**Task goal**
The answer should be each line from the entries below that has the word "centered" in it.

**Provided data**
::::::::

Simulation summary

## NbNa₃O₈ (I4̄2m)
r²SCAN results
remark: doubtful
mh* (harmonic average over directions): 6.056 m₀

## Zn₆MgO₇ (Cm), (001) plane strained biaxially by +1%
GGA-PBE results
mh* (harmonic average over directions): 0.546 m₀
ΔE vs. the undeformed cell: 0.973 meV atom⁻¹
average in-plane stress (tensile positive): 1.387 GPa

## NbScLaNaO₆ (C2/m)
r²SCAN results
remark: doubtful
mh* (harmonic average over directions): 2.766 m₀

## beta-Si₃N₄, +1.6% uniaxial deformation along [0001]
GGA-PBE results
mh* (harmonic average over directions): 1.006 m₀
ΔE vs. the undeformed cell: 3.990 meV atom⁻¹
σ (uniaxial, tension positive): 7.482 GPa

## Zn₆SSe₃Te₂ (P3m1), 3 GPa
optB88-vdW results
mh* (harmonic average over directions): 0.249 m₀

## Zn₂SSe (P4̄m2), +1.5% biaxial strain in (001), no Poisson relaxation
GGA-PBE results
mh* (harmonic average over directions): 0.280 m₀
ΔE vs. the undeformed cell: 3.654 meV atom⁻¹
average in-plane stress (tensile positive): 1.950 GPa

## Fe₂Se₃O₉ (P6₃/m), +3% strain along [0001], no Poisson relaxation
r²SCAN results
remark: not the ground state; doubtful
mh* (harmonic average over directions): 3.356 m₀

## ZrGeSi₂O₈ (P3), 4 GPa
r²SCAN results
remark: doubtful
mh* (harmonic average over directions): 2.990 m₀

## GaInCu₂O₄ (C2/m), 2.5 GPa
r²SCAN results
remark: doubtful
mh* (harmonic average over directions): 2.884 m₀

## GaBP2 (P-6m2)
r2SCAN+rVV10 results
remark: doubtful
mh* (harmonic average over directions): 0.629 m₀

## CrInO₃ (Pna2₁), +2.4% biaxial strain in (100), no Poisson relaxation
PW91 results
mh* (harmonic average over directions): 2.433 m₀
maximum atom-resolved spin moment: 2.813 Bohr magnetons
experiment: unstrained CrInO3 (Pnma): ordered moment 2.5 μB (for Cr, 1.5 K, neutron powder diffraction)

## Ti₂SrBaO₆ (Pm)
GGA-PBEsol results
remark: doubtful
mh* (harmonic average over directions): 1.179 m₀

## Ga2Al3PAs4 (I-4m2)
GGA-PBEsol results
mh* (harmonic average over directions): 0.193 m₀

## WMo3S8 (Imm2), -1.2% biaxial strain in the (010) plane
GFN1-xTB (tight binding) results
remark: doubtful: it relaxed to a cell whose proportions differ from the given one's by over 8%
mh* (harmonic average over directions): 1.032 m₀
ΔE vs. the undeformed cell: 3.231 meV atom⁻¹
average in-plane stress (tensile positive): -2.501 GPa

## ZnCdMgO₃ (P3m1)
DFT-LDA results
remark: doubtful
mh* (harmonic average over directions): 1.126 m₀

## Mg3Zn3S5Se (P3m1), -2.25% uniaxial strain along [11-20], other dimensions held
r²SCAN results
mh* (harmonic average over directions): 0.480 m₀
ΔE vs. the undeformed cell: 3.877 meV atom⁻¹
σ (uniaxial, tension positive): -2.482 GPa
Simulation summary

- tetragonal perovskite CsAgF₃, +2.25% [110] uniaxial strain, lateral dimensions fixed: PBE mean distance to the closest neighbouring atom 2.321 Å, d_min(Ag–first shell) 2.078 Å, longest Ag–neighbour distance in the first coordination sphere 2.223 Å
- Sc₂InGaO₆ (No. 146), +3% [11̄00] uniaxial strain, lateral dimensions fixed: r2SCAN mean distance to the closest neighbouring atom 2.039 Å, d_min(Ga–first shell) 1.964 Å, longest Ga–neighbour distance in the first coordination sphere 2.138 Å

DFT results

compound	symmetry	system	functional	bulk modulus [GPa]	experimental value
ordered CoTe₀.₅Se₁.₅	Pc, No. 7	-	r²SCAN	92	-
CeCd₂F₈	I4̄2m, No. 121	-	r²SCAN	96	-
Al3VO6	C2	-	r²SCAN+U	246	-
FeCrO₂(OH)₂	P2₁/c, No. 14	-	r²SCAN	185	-
RbMnCl₄	P1̄, No. 2	-	r²SCAN+U+rVV10	18	-
ReO3-type AlF₃	-	spin polarization neglected	GGA-PBE	121	AlF3 (R-3c): bulk modulus 53.06 GPa (powder, 295 K, diamond-anvil X-ray diffraction)
VSbO₄	P2₁/m, No. 11	-	r²SCAN+rVV10	28	-
rock-salt ZrN	Fm-3m	-	r²SCAN	264	bulk modulus 249 GPa (cubic rocksalt)
NdAlTeO₆	P312, No. 149	-	r²SCAN+rVV10	162	-
PtAu₇In₂	Amm2, No. 38	-	r²SCAN	140	-
GdPd₂Si	Pnma, No. 62	-	GGA-PBE	121	-
LaPtBH	P4/nmm	-	r²SCAN	116	-
WCr₆Pt	Pm3̄, No. 200	spin polarization neglected	r²SCAN	271	-
Hg₃AsO₄	P2₁/c, No. 14	-	r²SCAN+rVV10	43	-
GdYZr₃N₅	R3m, No. 160	-	r²SCAN	222	-
EuRh₂P₂	I4/mmm, No. 139	-	r²SCAN	146	-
Calculated properties

* Co4HfNbSi4 (Cmmm, orthorhombic): r²SCAN+rVV10 average volume per atom 12.7 A^3/atom
* RuAgBi2O6 (R3, rhombohedral): AM05 formation enthalpy -0.91 eV atom⁻¹
* TiWCu2Ge4 (P4mm, tetragonal): TPSS electronic DOS in a window of about ±0.2 eV centered on the Fermi energy 0.319 states/eV per atom
* BaSr4N2Se2 (C2/m, monoclinic): GGA-PBEsol (remark: without LO-TO splitting) ω_max(Γ) 375 cm^-1
* Sn3PbO8 (Pm, monoclinic): r²SCAN average distance between Pb and its 7 nearest neighbours 2.222 Å, average distance between Sn and its 7 nearest neighbours 2.152 Å
* BeZnSeTe (Pmm2, orthorhombic), +3.6% [001] uniaxial strain, lateral dimensions fixed: HSE (remark: doubtful: the step to a band edge, which was taken from another method's bands, may not hold here) calculated electronic band gap 2.27 eV
* B1 ZrC, (110) plane strained biaxially by -3%: MS-PBEl average volume per atom 12.5 A^3/atom; vs expt.: unstrained ZrC (Fm-3m): volume 12.98 Å³/atom (298 K, diffraction)
* MoP2 (Cmc21), -2% biaxial strain in the (100) plane: GGA-PBEsol average volume per atom 14.0 A^3/atom
* CdBeSSe (P3m1, trigonal): GGA-PBEsol (remark: doubtful) ⟨ε∞⟩ 6.550, directionally averaged long-wavelength refractive index 2.559
* Rb2SnCl6 (P-3m1, trigonal): GW (G0W0 from HSE06) calculated smallest valence-to-conduction band gap at the same k-point 5.676 eV; vs expt.: Rb2SnCl6 (Fm-3m): optical gap 4.42 eV (powder, diffuse reflectance)
* LaCoPtAs2 (I-4m2, tetragonal): r²SCAN (remark: doubtful) largest normal-mode wavenumber at the simulation cell's Brillouin-zone center 230.4 cm^-1
* TaNb3CN (Imm2, orthorhombic): r²SCAN (remark: doubtful) λe-ph 1.599, average distance an electron travels between collisions at room temperature 0.929 nm
* Sc6In2O (Fm-3m, cubic): TM (remark: doubtful: it includes the strain energy of another functional's geometry) formation enthalpy -0.99 eV atom⁻¹
* Ti4W (R-3m, rhombohedral): r²SCAN average volume per atom 16.7 A^3/atom
* Sc2CrMn2Fe (C2/m, monoclinic): r²SCAN (remark: doubtful) net spin moment 0.57 μB per atom
* Cs2ZnGeTe4 (I-42m, tetragonal), lattice parameters set to Cs2ZnSnTe4 values: r²SCAN lowest zone-center optical phonon frequency (negative if imaginary) 35.81 cm^-1
* BaPtInSn2 (Imm2, orthorhombic), (001) plane strained biaxially by +1.6%: HSE electronic DOS in a window of about ±0.2 eV centered on the Fermi energy 0.350 states/eV per atom, strain energy 3.375 meV per atom, average in-plane stress (σxx + σyy)/2 (tensile > 0) 1.314 GPa
* MgCuP (P-62m, hexagonal): PET-OMAD-S (machine-learned potential) (remark: without LO-TO splitting) ω_max(Γ) 359 cm^-1
* W2MoSi (P42/mmc, tetragonal), lattice parameters set to V2MoSi values: GGA-PBEsol electronic DOS in a window of about ±0.2 eV centered on the Fermi energy 0.400 states/eV per atom
* Al8P4As3Sb (P3m1, trigonal), uniaxial [11-20] strain of -2.25%: r²SCAN+SOC calculated electronic band gap 0.23 eV
* TiNbMoCu (F-43m, cubic), +1% (001) biaxial strain, out-of-plane dimension fixed: r²SCAN avg. NN distance rNN 2.740 Å, minimum first-shell distance around Nb 2.740 Å, longest Nb–X distance (X = first-shell neighbor) 2.740 Å
* NiZrF6 (Fm-3m, cubic), (001) plane strained biaxially by -1.5%: PBEsol+DMFT largest local d moment surviving at long times in the paramagnet 1.927 μB, largest instantaneous d-shell magnetic moment 1.946 μB
* K2Pd2PtTe4 (C2/m, monoclinic): GGA-PBEsol bulk elastic modulus 18 GPa
* ZrCuIn2 (P4/mmm, tetragonal): GGA-PBEsol average volume per atom 18.9 A^3/atom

At the DFT-HSE06 level, MgCd$_{2}$HgTe$_{4}$ in No. 156 shows an electron effective mass of 0.09 electron masses.

According to DFT-HSE06, a neutral indium-on-titanium antisite (15-fold site) in Ti$_{3}$InN in No. 65 (30-atom cell, μ$_{i}$ = μ$_{i}$(pure element)) (remark: doubtful: it includes the strain energy of another functional's geometry) has a formation energy of 2.6 eV.

At the DFT-r2SCAN level, YHf$_{4}$Ru$_{5}$ in No. 123 shows a lattice constant a of 3.254 Å, a lattice constant c of 16.41 Å, a density of 12.50 g/cm³, a mean distance to the nearest neighbour of 2.788 Å and a shortest distance between two atoms of 2.740 Å.

According to r²SCAN+SOC, HfTiSi(100) surface in No. 129 (11.2 Å thick) has a calculated band gap of 0.0 eV.

According to optB88-vdW, the (100) surface of LiInS2 in Pna21 (13.8 Å film) has an ionization energy of 6.1 eV.

According to SCAN, a two-dimensional crystal of AuGaTe$_{2}$ in No. 72 (2-layer stack) has a hole mass (harmonic mean over directions) of 0.201 m_e.

According to DD-PBE0, a neutral vacant gold site (site 1 of 2) in AuAsS$_{4}$ in No. 2 (simulation box of 36 atoms) has a calculated gap between filled and empty levels of 1.497 eV, a net spin moment of the cell of 1 μB and a largest spin moment on one atom of 0.250 μB.

At the DFT (LDA) level, a two-dimensional crystal of BiSbTe$_{3}$ in No. 160 (2-layer stack) shows an electron affinity of 4.7 eV.

At the r²SCAN-L level, a neutral vanadium-on-aluminum antisite in V$_{4}$MoAl in No. 123 (24-atom cell, μ$_{i}$ = μ$_{i}$(pure element)) (remark: doubtful: it includes the strain energy of another functional's geometry) shows a formation energy of 0.6 eV.

According to BEEF-vdW, PdNiAgIn2 in P3m1 has a density of states within about 0.4 eV of the Fermi level of 0.483 states/eV per atom.

According to DFT-r2SCAN, a neutral vacant zinc site (site 4 of 5) in Zn$_{8}$S$_{4}$Se$_{3}$Te in No. 25 (32-atom cell, μ$_{i}$ = μ$_{i}$(pure element)) has a formation energy of 3.9 eV.

At the SCAN level, a neutral O interstitial in K2SrCd2O4 in C2/m (27-atom cell, from the pure elements) (remark: doubtful: it includes the strain energy of another functional's geometry) shows a formation energy of 0.3 eV.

::::::::

**Reply to the task**
* TiWCu2Ge4 (P4mm, tetragonal): TPSS electronic DOS in a window of about ±0.2 eV centered on the Fermi energy 0.319 states/eV per atom
* BaPtInSn2 (Imm2, orthorhombic), (001) plane strained biaxially by +1.6%: HSE electronic DOS in a window of about ±0.2 eV centered on the Fermi energy 0.350 states/eV per atom, strain energy 3.375 meV per atom, average in-plane stress (σxx + σyy)/2 (tensile > 0) 1.314 GPa
* W2MoSi (P42/mmc, tetragonal), lattice parameters set to V2MoSi values: GGA-PBEsol electronic DOS in a window of about ±0.2 eV centered on the Fermi energy 0.400 states/eV per atom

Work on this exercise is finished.